This could be useful if one wishes to operate only on the first ten lines of a
document, for example.
The simplest form of address is a single positive integer. This will cause the following command to be applied only to the line in question. Line numbering starts from 1, but the address 0 can be useful when one wishes to insert text before the first line. If the address 100 is used on a 50 line document, the associated command will never be executed.
To match the last line in a document, the $
address may be used.
To match any lines that match a given regular expression, the form
/pattern/
is allowed. This can be useful for finding a particular line and
then making certain changes to it — sometimes it is simpler to handle this in
two stages rather than using one big scary s///
command. When used in
ranges, it can be useful for finding all text between two given markers or
between a given marker and the end of the document.
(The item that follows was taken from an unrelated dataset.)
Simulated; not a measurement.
{"formula": "NdZnPO", "space_group": "R-3m", "property": "phonon spectrum", "method": {"name": "harmonic phonons by finite displacements in r²SCAN", "program": "Our DFT code for the forces and phonopy 4.13 for the interpolation, with our own scripts for the force constants and sums", "known_error": "In our tests of r²SCAN on insulators without moments, the highest optical frequency at Γ, without any longitudinal shift, was typically 1.3% from the measured one (91 crystals) and the entropy at 298 K 1.2% (62), with nine in ten within about 6 and 4%, but one soft polar mode was 30% too low."}, "notes": ["The force constants are from frozen waves at 8 distinct wavevectors, on a superlattice that is at least 15 Å across.", "The LO–TO splitting is from Born charges and ε∞ found by perturbation theory in our DFT code with r²SCAN.", "The optical frequencies at Γ are without the shift of the longitudinal modes.", "The sums over the modes are given whether or not the crystal survives to each temperature, and leave out anharmonicity and thermal expansion.", "The sums also lack the part of the 4f electrons that are held in the core.", "An instability between the calculated wavevectors could be missed, as could a weak one to a uniform strain.", "The Debye temperature is that of a Debye spectrum with the same mean frequency, and can lie far from the usual one, which rests on the sound waves.", "The dispersion's lines are in the reciprocal axes of the conventional cell, and run from Γ up to the wave that doubles the primitive cell. A point with * is interpolated, which is least sure for the lowest branches, and can make a real mode imaginary. At ζ = 0 the longitudinal modes have their shift for that direction.", "Wavevectors q are in the reciprocal axes of the conventional cell.", "Our tests of these vibrations against measurement had no crystal with a partly filled 4f shell in the core.", "The remaining notes are on the crystal's structure and ground state.", "Nd is calculated as trivalent, with its 4f electrons held in the core, so their moment and levels are left out. Its PAW file is pslibrary's, regenerated with an added f projector that was set by agreement with VASP.", "The gap in r²SCAN is typically 20 to 30% too narrow, by our tests."], "caution": "The crystal's structure or ground state is in some doubt; see the notes after the results.", "structure": {"cell": {"a": 3.979, "c": 31.129}, "sites": [["Nd", "6c", 0, 0, 0.1186], ["Zn", "6c", 0, 0, 0.3039], ["P", "6c", 0, 0, 0.3853], ["O", "6c", 0, 0, 0.1949]], "relaxed_in": "r²SCAN", "starting_structure": "a calculated one from the Materials Project"}, "values": {"has_imaginary_modes": false, "highest_frequency_cm-1": 533, "optical_frequencies_at_gamma_cm-1": [77, 77, 87, 87, 111, 111, 132, 136, 182, 224, 274, 274, 285, 285, 319, 340, 340, 396, 396, 426, 437], "highest_longitudinal_frequency_at_gamma_cm-1": 532, "frequencies_at_zone_boundary_cm-1": {"q = (0, 0, 3/2)": [36, 36, 58, 58, 77, 94, 97, 97, 108, 108, 135, 192, 274, 274, 285, 285, 308, 317, 341, 341, 395, 395, 426, 533], "q = (0, 1/2, 1)": [84, 92, 92, 107, 112, 116, 124, 126, 157, 162, 188, 199, 254, 274, 290, 302, 302, 318, 328, 337, 346, 402, 461, 486], "q = (1/2, 0, 1/2)": [87, 88, 96, 103, 116, 117, 122, 125, 158, 160, 189, 194, 254, 272, 291, 301, 303, 324, 325, 336, 346, 402, 459, 489]}, "dispersion_cm-1": {"(ζ, 0, 0)": {"ζ = 0": [0, 0, 0, 77, 77, 87, 90, 111, 111, 132, 136, 182, 224, 274, 285, 285, 302, 319, 340, 396, 396, 426, 426, 437], "ζ = 3/8*": [80, 91, 93, 94, 114, 117, 121, 122, 153, 160, 176, 186, 245, 276, 288, 300, 308, 323, 324, 337, 361, 402, 459, 484], "ζ = 3/4": [66, 70, 87, 87, 105, 116, 118, 126, 129, 142, 153, 179, 228, 283, 286, 294, 314, 322, 322, 347, 378, 399, 461, 474], "ζ = 9/8*": [46, 49, 69, 72, 91, 99, 108, 111, 114, 123, 132, 185, 231, 276, 285, 288, 302, 316, 335, 380, 384, 397, 444, 487], "ζ = 3/2": [84, 92, 92, 107, 112, 116, 124, 126, 157, 162, 188, 199, 254, 274, 290, 302, 302, 318, 328, 337, 346, 402, 461, 486]}, "(ζ, ζ, 0)": {"ζ = 0": [0, 0, 0, 77, 77, 87, 90, 111, 111, 132, 136, 182, 224, 274, 285, 285, 302, 319, 340, 396, 396, 426, 426, 437], "ζ = 1/6*": [76, 80, 94, 102, 107, 113, 125, 126, 138, 141, 160, 177, 234, 280, 291, 300, 315, 319, 323, 340, 371, 403, 467, 468], "ζ = 1/4": [96, 99, 108, 112, 113, 118, 132, 139, 151, 160, 177, 179, 250, 269, 299, 306, 308, 322, 327, 327, 350, 412, 470, 474], "ζ = 1/3*": [102, 105, 107, 113, 114, 126, 140, 145, 158, 164, 178, 178, 261, 263, 292, 309, 309, 318, 326, 334, 342, 420, 471, 472], "ζ = 1/2": [84, 92, 92, 107, 112, 116, 124, 126, 157, 162, 188, 199, 254, 274, 290, 302, 302, 318, 328, 337, 346, 402, 461, 486]}, "(0, 0, ζ)": {"ζ = 0": [0, 0, 0, 77, 77, 87, 87, 111, 111, 132, 138, 182, 274, 274, 285, 285, 306, 319, 340, 340, 396, 396, 426, 532], "ζ = 3/8*": [12, 12, 22, 74, 74, 90, 90, 111, 111, 130, 136, 184, 274, 274, 285, 285, 306, 319, 340, 340, 396, 396, 426, 532], "ζ = 3/4*": [22, 22, 44, 68, 68, 93, 93, 110, 110, 120, 135, 188, 274, 274, 285, 285, 307, 318, 341, 341, 396, 396, 426, 533], "ζ = 9/8*": [32, 32, 61, 61, 64, 96, 96, 105, 109, 109, 135, 191, 274, 274, 285, 285, 308, 317, 341, 341, 395, 395, 426, 533], "ζ = 3/2": [36, 36, 58, 58, 77, 94, 97, 97, 108, 108, 135, 192, 274, 274, 285, 285, 308, 317, 341, 341, 395, 395, 426, 533]}}, "density_of_states": {"bin_width_cm-1": 40, "percent_of_modes": [0, 4, 22, 16, 8, 2, 5, 16, 11, 3, 4, 7, 2, 0]}, "mean_frequency_cm-1": 233, "mean_frequency_by_element_cm-1": {"Nd": 136, "Zn": 140, "P": 275, "O": 380}, "debye_temperature_of_the_mean_frequency_K": 446, "widest_gap_cm-1": 21, "branch_groups": [{"branches": 12, "range_cm-1": [0, 199], "kinetic_energy_percent": {"Nd": 48, "Zn": 44}}, {"branches": 12, "range_cm-1": [220, 533], "kinetic_energy_percent": {"O": 48, "P": 43}}], "zero_point_energy_meV_per_atom": 43.3, "vibrational_free_energy_meV_per_atom": {"50 K": 43, "100 K": 40, "200 K": 26, "298 K": 2, "600 K": -113, "1000 K": -322}, "vibrational_entropy_J_per_K_mol_atoms": {"50 K": 2.3, "100 K": 8.2, "200 K": 19.3, "298 K": 27.6, "600 K": 43.9, "1000 K": 56.3}, "isochoric_heat_capacity_J_per_K_mol_atoms": {"50 K": 5.3, "100 K": 12.1, "200 K": 19.4, "298 K": 22.0, "600 K": 24.1, "1000 K": 24.6}, "isochoric_specific_heat_at_298_K_J_per_g_K": 0.343, "mean_on_site_force_constant_N_per_m": {"Nd": 187, "Zn": 90, "P": 147, "O": 142}, "rms_displacement_along_one_axis_at_298_K_Å": {"Nd": 0.069, "Zn": 0.093, "P": 0.077, "O": 0.079}, "rms_displacement_along_one_axis_at_0_K_Å": {"Nd": 0.032, "Zn": 0.046, "P": 0.048, "O": 0.056}, "rms_displacement_by_axis_at_298_K_Å": {"Nd": {"c": 0.07, "perpendicular to c": 0.068}, "Zn": {"c": 0.099, "perpendicular to c": 0.09}, "P": {"c": 0.077, "perpendicular to c": 0.077}, "O": {"c": 0.077, "perpendicular to c": 0.08}}}, "ground_state": {"method": "r²SCAN", "program": "our DFT code", "energy_above_hull_meV_per_atom": 0, "magnetic_order_without_4f_moments": "none"}, "notes_on_the_results": {"notes": ["The zone's boundary is listed only where a wave doubles the cell. The softest mode there has 73% of its kinetic energy on Nd and 12% on Zn, and moves the atoms mostly perpendicular to c.", "The remaining notes are on the crystal's structure and ground state.", "Learned potentials relaxed some other structures of this formula and put them higher, and DFT didn't calculate them, so one may still be lower."]}, "run_times": {"this_property": ["Our DFT code, r²SCAN single point, 9 runs (8 atoms, 256 k-points): 15 to 45 s each on 4 vCPUs (AMD EPYC), summing to 5.6 min.", "Our DFT code, r²SCAN single point, 48 runs: from 17 s (16 atoms, 128 k-points) to 68 s (32 atoms, 64 k-points) on 16 vCPUs (AMD EPYC), summing to 33 min.", "Our DFT code, r²SCAN DFPT permittivity and Born charges with their ground state (8 atoms, 98 k-points, 768-point k-mesh for the field's response in a reduced basis, 2,592-point k-mesh for the sum of the electric susceptibility): 11 min on 4 vCPUs (AMD EPYC).", "phonopy, phonon spectrum and thermal properties from given force constants (8 atoms): 2 s on 4 vCPUs (Intel Xeon).", "phonopy, phonon density of states from given force constants (8 atoms): 2 s on 4 vCPUs (Intel Xeon).", "phonopy, phonon dispersion from given force constants (8 atoms): 1 s on 4 vCPUs (Intel Xeon).", "Together these used 9.8 vCPU-hours."]}}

To match a range of addresses, addr1,addr2
can be used. Most address
constructs are allowed for both the start and the end addresses.
Addresses may be inverted with an exclamation mark. To match all lines except
the last, $!
may be used.
Finally, if no address is given for a command, the command is applied to every line in the input.
sed
does not support the %
address forms found in some
other implementations. It also doesn't support /addr/+offset
, that's an
ex
thing...
Other more complex options involving chaining addresses are available. These are not discussed in this document.
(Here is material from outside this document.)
{"on_each_member's_sign": {"agree": 7, "disagree": 0}, "on_each_pair's_order": {"agree": 18, "disagree": 1, "too_close_to_tell": 2}}, "r²SCAN against r²SCAN+rVV10": {"on_each_member's_sign": {"agree": 7, "disagree": 0}, "on_each_pair's_order": {"agree": 21, "disagree": 0}, "mean_difference": -0.0261, "mean_absolute_difference_as_percent_of_the_mean_size": 1.3, "mean_absolute_difference_in_changes_between_members_as_percent_of_their_mean_size": 7.3}, "PBEsol against r²SCAN+rVV10": {"on_each_member's_sign": {"agree": 7, "disagree": 0}, "on_each_pair's_order": {"agree": 20, "disagree": 0, "too_close_to_tell": 1}, "mean_difference": -0.378, "mean_absolute_difference_as_percent_of_the_mean_size": 18.6, "mean_absolute_difference_in_changes_between_members_as_percent_of_their_mean_size": 21.5}, "PBEsol with spin–orbit coupling against r²SCAN+rVV10": {"on_each_member's_sign": {"agree": 7, "disagree": 0}, "on_each_pair's_order": {"agree": 20, "disagree": 0, "too_close_to_tell": 1}, "mean_difference": -0.393, "mean_absolute_difference_as_percent_of_the_mean_size": 19.3, "mean_absolute_difference_in_changes_between_members_as_percent_of_their_mean_size": 22.5}, "LDA against r²SCAN+rVV10": {"on_each_member's_sign": {"agree": 7, "disagree": 0}, "on_each_pair's_order": {"agree": 18, "disagree": 1, "too_close_to_tell": 2}, "mean_difference": -0.354, "mean_absolute_difference_as_percent_of_the_mean_size": 17.4, "mean_absolute_difference_in_changes_between_members_as_percent_of_their_mean_size": 37.7}, "HSE06 against r²SCAN+rVV10": {"on_each_member's_sign": {"agree": 7, "disagree": 0}, "on_each_pair's_order": {"agree": 21, "disagree": 0}, "mean_difference": 0.748, "mean_absolute_difference_as_percent_of_the_mean_size": 36.7, "mean_absolute_difference_in_changes_between_members_as_percent_of_their_mean_size": 11.8}}}]}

Content deletion using sed
Lines may be deleted from a file using address d
command. To delete the
third line of a file, one could use 3d
, and to filter out all lines
containing "fred", /fred/d
.
/fred/d
is not the same as s/.fred.//
— the former
will delete the lines including the newline, whereas the latter will delete the
lines' contents but not the newline.
Content extraction using sed
When the -n
option is passed to sed
, no output is printed by default.
The p
command can be used to display content. For example, to print lines
containing "infra monkey", the command sed -n -e '/infra monkey/p'
could be
used. Ranges may also be printed — sed -n -e '/^START$/,/^END$/p'
is
sometimes useful.
Inserting content using sed
To insert text with sed use a address a
or i
command. The
a
command inserts on the line following the match while the i
command inserts on the line before the match.
As usual, an address can be either a line number or a regular expression: a line number command will only be executed once and a regular expression insert/append will be executed for each match.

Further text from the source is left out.